# Does $p$ integrability in n-1 dimensions give higher integrability in $n$ dimensions?

Restrict everything to a ball in $n$ dimensions, let $x$ represent the first $n-1$ variables, and $t$ the $n-$th variable. It is obvious by Holder's Inequality that $$\int\limits_t\left(\int\limits_x|f|^p\right)^{\frac1p}\leq\left(\int\limits_t\int\limits_x|f|^p\right)^{\frac1p}|\{f\neq0\}|^{1-\frac1p}$$ I am interested in whether the following inequality holds

$$\int\limits_t\left(\int\limits_x|f|^p\right)^{\frac1p}\leq C\left(\int\limits_t\int\limits_x|f|^{p-\epsilon}\right)^{\frac1{p-\epsilon}}$$ for $\epsilon>0$ and $f$ such that $\Vert f\Vert_{L^p(x)}$ and $\Vert f\Vert_{L^p(x,t)}$ are small ($<1$ in particular). Any results related to this question are welcome.

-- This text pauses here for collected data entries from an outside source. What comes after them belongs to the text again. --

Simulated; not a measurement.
{"formula": "Gd6Al2SiS14", "space_group": "P3", "property": "Mössbauer parameters", "of": {"nucleus": "155Gd"}, "method": {"name": "r²SCAN", "program": "dft", "known_error": "In our tests its isomer shifts missed 17 measured ones by 0.02 mm/s on average, of a range of 0.7."}, "notes": ["The parameters are for atoms at rest. Velocities are for the γ ray of 86.5 keV. The coupling is eQVzz, for the ground level's tabulated quadrupole moment Q of +1270 mb (Stone, IAEA, INDC(NDS)-0833, 2021). A site's number counts its element's sites in the structure's order.", "The isomer shift is against a source in SmPd₃, from the density at the nucleus by a straight line that is fitted to the measured shifts of 17 sites. Thirteen of those sites are in closely related silicides, and none is in an oxide. In our tests on three metals, Vzz was 0.4 to 1.6 times the measured one.", "Spin–orbit coupling is left out, which can move the gradients at and beside Gd. In our tests it moved some heavy elements' by next to nothing, and Bi's in Bi₂Se₃ by over half.", "The gradients are those of the magnetic state, whose order, uneven filling of the orbitals or slight distortion can give a site a gradient or an asymmetry that the structure's symmetry forbids.", "Where the asymmetry is near 1, the signs and Vzz's axis say little.", "The remaining notes are on the crystal's structure and ground state.", "The gap in r²SCAN is typically 20 to 30% too narrow, by our tests.", "r²SCAN can choose the wrong magnetic order, or give one to a crystal that really has none."], "caution": "The crystal's structure or ground state is in some doubt; see the notes after the results.", "values": {"sites": {"Gd1": {"isomer_shift_mm_per_s": 0.59, "quadrupole_coupling_mm_per_s": -5.64, "Vzz_1e21_V_per_m2": -12.8, "asymmetry": 0.72, "Vzz_axis": "at 35° to its shortest bond (to S)"}, "Gd2": {"isomer_shift_mm_per_s": 0.58, "quadrupole_coupling_mm_per_s": 5.48, "Vzz_1e21_V_per_m2": 12.4, "asymmetry": 0.92, "Vzz_axis": "at 54° to its shortest bond (to S)"}}, "mean_isomer_shift_mm_per_s": 0.59}, "structure": {"cell": {"a": 9.836, "c": 5.866}, "sites": [["Gd", "3d", 0.1082, 0.2992, 0], ["Gd", "3d", 0.4681, 0.4358, 0.5163], ["Al", "1a", 0, 0, 0.5871], ["Al", "1b", "1/3", "2/3", 0.7116], ["Si", "1c", "2/3", "1/3", 0.0944], ["S", "1a", 0, 0, 0.212], ["S", "1c", "2/3", "1/3", 0.7347], ["S", "3d", 0.0983, 0.5727, 0.9449], ["S", "3d", 0.183, 0.4263, 0.4818], ["S", "3d", 0.2393, 0.1476, 0.7405], ["S", "3d", 0.4399, 0.1886, 0.2378]], "relaxed_in": "r²SCAN", "starting_structure": "a guess, made by putting other elements into another crystal's structure, and relaxing or resizing it with learned potentials"}, "ground_state": {"method": "r²SCAN", "program": "dft", "energy_above_hull_meV_per_atom": 0, "magnetic_order": "ferrimagnetic", "kind_of_order_is_decided_in_this_method": false}, "notes_on_the_results": {"notes": ["No hyperfine field is given, since in our tests at Eu and Gd its contact part was 3 to 8 times the whole measured field.", "The remaining notes are on the crystal's structure and ground state.", "The magnetic order is undecided, since the lowest states are too close to rank with confidence. Its opposed Gd moments are equal, as in an antiferromagnet, and it counts as ferrimagnetic only because no symmetry relates their sites."]}, "run_times": {"this_property": ["r²SCAN single point with electric field gradients (23 atoms, 128 k-points, spin-polarised): 4.3 min on 16 vCPUs (Intel Xeon)."]}}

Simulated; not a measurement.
{"formula": "Fe6Pd12Cu", "space_group": "R-3", "property": "magnetocrystalline anisotropy and orbital moments", "method": {"name": "r²SCAN with spin–orbit coupling, by second variation with a local stand-in for r²SCAN's exchange–correlation kernel in the spins' response", "program": "dft", "known_error": "On 20 ferromagnetic metals in our tests, given their measured structures and orders, it had the measured easy direction for 15 and the anisotropy constant within a factor of two for 10, but another order can reverse its sign."}, "notes": ["Orbital moments are means over a site's atoms, within atomic spheres, in second variation, and positive where parallel to the atom's spin.", "The finest k-mesh has 1,400 points, with 150 empty bands and a smearing of 0.1 eV.", "The anisotropy is for 0 K, and includes the dipolar energy. We haven't tested the orbital moments against measurements.", "An element's sites are numbered as they come in the structure.", "The remaining notes are on the crystal's structure and ground state.", "r²SCAN puts the magnetic metals Cr, Fe and Co too low in energy beside many of their compounds, so one that has been made can seem unstable, most of all where that element is among its competing phases.", "r²SCAN can give a metal moments that are too large, or that the real one lacks, and can choose the wrong order."], "values": {"anisotropy_constant_MJ_per_m3": -0.19, "anisotropy_energy_meV_per_magnetic_atom": -0.054, "easy_plane_at_right_angles_to": "c", "direction_is_clear_of_the_k_point_error": true, "field_that_turns_it_out_of_the_plane_T": 0.48, "spin_magnetisation_T": 1.01, "orbital_moments_μB": {"spins along c": {"Fe": 0.043, "Pd1": 0.027, "Pd2": 0.029}, "spins along a": {"Fe": 0.052, "Pd1": 0.027, "Pd2": 0.03}}}, "structure": {"cell": {"a": 11.82, "c": 6.638}, "sites": [["Fe", "18f", 0.0291, 0.2758, 0.3384], ["Pd", "18f", 0.0089, 0.1398, 0.6649], ["Pd", "18f", 0.0664, 0.5598, 0.671], ["Cu", "3a", 0, 0, 0]], "relaxed_in": "r²SCAN", "starting_structure": "a calculated one from the Alexandria database"}, "ground_state": {"method": "r²SCAN", "program": "dft", "energy_above_hull_meV_per_atom": 47, "magnetic_order": "ferromagnetic"}, "notes_on_the_results": {"notes": ["Spin–orbit coupling is added to the collinear state by second variation. In r²SCAN the spin moments within atomic spheres are Fe 3.37, Pd1 0.31, Pd2 0.32 μB. The magnetic atoms are taken to be those of Fe.", "The spins lie in the plane at right angles to c. Along c they cost 0.054 meV per magnetic atom more, so K = −0.194 MJ/m³, to within about 0.037 from the k-points and their smearing.", "In meV per magnetic atom, the energy along a less that along c is made of −0.079 from spin–orbit coupling in second variation and +0.025 from the dipolar fields of every atom's moment (without a sample's shape). Half the change in each element's spin–orbit energy is Fe −0.079, Pd +0.008, Cu −0.001. That splits what two elements cause together equally between them, and would add up to the first part if second order were exact.", "As a magnet it has no easy axis, and so no magnetic hardness."]}, "run_times": {"this_property": ["r²SCAN single point with force-theorem magnetic anisotropy, 2 runs (19 atoms, 175 k-points, spin-polarised): 1.9 min and 10 min (1,400-point k-mesh for the non-self-consistent bands) on 16 vCPUs (Intel Xeon).", "pymatgen, Ewald sums of magnetic dipoles: 1 s on 4 vCPUs (AMD EPYC).", "Together these used 3.2 vCPU-hours."]}}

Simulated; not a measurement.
{"formula": "MgIn11", "space_group": "P4/mmm", "property": "optical response and colour of a metal", "method": {"name": "r²SCAN", "program": "dft", "known_error": "In our tests on 21 metals, its reflectance near 633 nm missed the measured one by 4 percentage points in the median, but by 19 to 28 in copper, TiN and AuAl₂, and in an earlier test by 38 in VN."}, "notes": ["The spectrum is that of independent particles, without local fields or spin–orbit coupling. The free electrons' damping isn't calculated, but taken as 0.1 eV. The transitions between bands are smeared by 0.1 eV, and their lifetimes, which would smooth peaks and dips, are left out.", "A reflectance is a flat surface's at normal incidence, and the colour is that of its mirror reflection in daylight. They and ε are means over polarisations. The film is free-standing and has that mean ε, and the sunlight is AM1.5G. The sphere is far smaller than the wavelength, and a value for a range is a mean over photon energy.", "The lowest plasmon is taken as the first energy at which ε₁ rises through zero with an ε₂ under 2, or under 5 if that zero is sharp. The strongest peak of energy loss can lie far higher. Over 8 eV ε₁ often grazes zero, so the plasmon can be many eV wide, and another zero could have counted. Its energy hasn't been tested against measurement."], "values": {"unscreened_plasma_energy_of_free_electrons_eV": 8.43, "least_unscreened_plasma_energy_over_polarisations_eV": 7.64, "polarisation_of_plasmon_and_onset": "across c", "lowest_plasmon_eV": 11.14, "interband_onset_eV": null, "reflectance_percent": {"450 nm": 91, "550 nm": 91, "633 nm": 90, "650 nm": 90}, "permittivity_at_633_nm": {"ε1": -42, "ε2": 16}, "interband_ε2": {"0.5 eV": 181, "0.75 eV": 84, "1 eV": 67, "1.25 eV": 44, "1.5 eV": 34, "2 eV": 14, "3 eV": 4.0, "5 eV": 0.89}, "plasmonic_quality_−ε1/ε2_at_633_nm": 2.7, "colour_CIELAB": {"L*": 96, "a*": 0, "b*": 0, "C*": 0}, "sunlight_absorbed_by_an_opaque_piece_percent": 10, "daylight_through_a_10_nm_film_percent": 14, "width_of_hyperbolic_range_eV": 0.0, "absorption_of_a_small_sphere_in_water_um2_per_um3": {"400 to 700 nm": 3.4, "700 to 1350 nm": 0.96}, "mean_interband_ε2_from_800_to_2500_nm": 72}, "structure": {"cell": {"a": 4.5, "c": 15.195}, "sites": [["Mg", "1a", 0, 0, 0], ["In", "1c", 0.5, 0.5, 0], ["In", "2e", 0, 0.5, 0.5], ["In", "2g", 0, 0, 0.3292], ["In", "2h", 0.5, 0.5, 0.327], ["In", "4i", 0, 0.5, 0.157]], "relaxed_in": "r²SCAN", "starting_structure": "a guess, made by putting other elements into another crystal's structure, and relaxing or resizing it with learned potentials"}, "ground_state": {"method": "r²SCAN", "program": "dft", "energy_above_hull_meV_per_atom": 8, "magnetic_order": "none"}, "notes_on_the_results": {"notes": ["The free electrons' plasma energy is 8.43 eV (8.8 across c and 7.6 along c). The plasmon is given for light polarised across c, where the crystal conducts best. With the transitions between bands, the lowest plasmon lies at 11.14 eV, where that polarisation's ε₁ rises through zero and ε₂, with the free electrons' part, is 0.08.", "For light polarised across c, the ε₂ of the transitions between bands is already over 1 at 0.3 eV, the lowest energy that is looked at, so no onset is given. A clear window, in which it stays under 1 just above the plasmon, is looked for only where the plasmon lies under 5 eV.", "The absorption of a small sphere of it in water has no strong, clear peak between 0.5 and 5 eV, but rises to 76 μm² per μm³ by 5 eV. The sphere's plasmon needs ε₁ near −3.5 and a small ε₂."]}, "run_times": {"this_property": ["r²SCAN single point with independent-particle optics (12 atoms, 196 k-points, 98-point k-mesh for the optics, 166 bands, k·p interpolation between the k-points): 1.9 min on 4 vCPUs (AMD EPYC)."]}}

• Since $1/(p-\epsilon) > 1/p$, consider the limit as $\lambda\to0$ of your inequality applied to $\lambda f$. The left hand side goes to zero like $\lambda$ which is slower than the right hand side ($\lambda^{p/(p-\epsilon)})$. So in your regime your inequality seems to be ruled out purely by scaling reasons. – Willie Wong Feb 6 '17 at 15:48
• Thanks for the comment; you are of course right. I have changed the statement to correct the right-hand side exponent – Lentes Feb 6 '17 at 19:33

This can't possibly hold. You are on a bounded set, so just take your $f(t,x) = g(x)$ for any function $g$ that is in $L^{p-\epsilon}$ but not $L^p$. (Take a sequence $\hat{f}_n \in L^p\cap L^{p-\epsilon}$ such that $\hat{f}_n \to g$ in $L^{p-\epsilon}$. Let $f_n = \delta \hat{f}_n / \| \hat{f}_n \|_{L^p}$. Then $f_n \to 0$ in $L^{p-\epsilon}$ showing that the uniform bound you are looking for is not possible. [Incidentally, since your inequality is linear, there is no point in restricting to "$f$ with sufficiently small norm".)
The reverse inequality cannot hold either by considering functions that are constant in the $x$ variable.
The estimate could hold if you know something more about $f$, something that effectively controls a higher $L^q$ norm in the $x$ direction. For example, if you know regularity you can appeal to Sobolev. You can probably also get by with something that is weaker than $L^q$: just something about scaling behavior on small sets should be enough.
Alternatively, you may also be able to recover the inequality if $x$ and $t$ are not truly independent variables. If $f$ has some hidden correlation between the $x$ and $t$ directions, then it may be possible to do what you want, though typically I would expect the inequality to run the other way.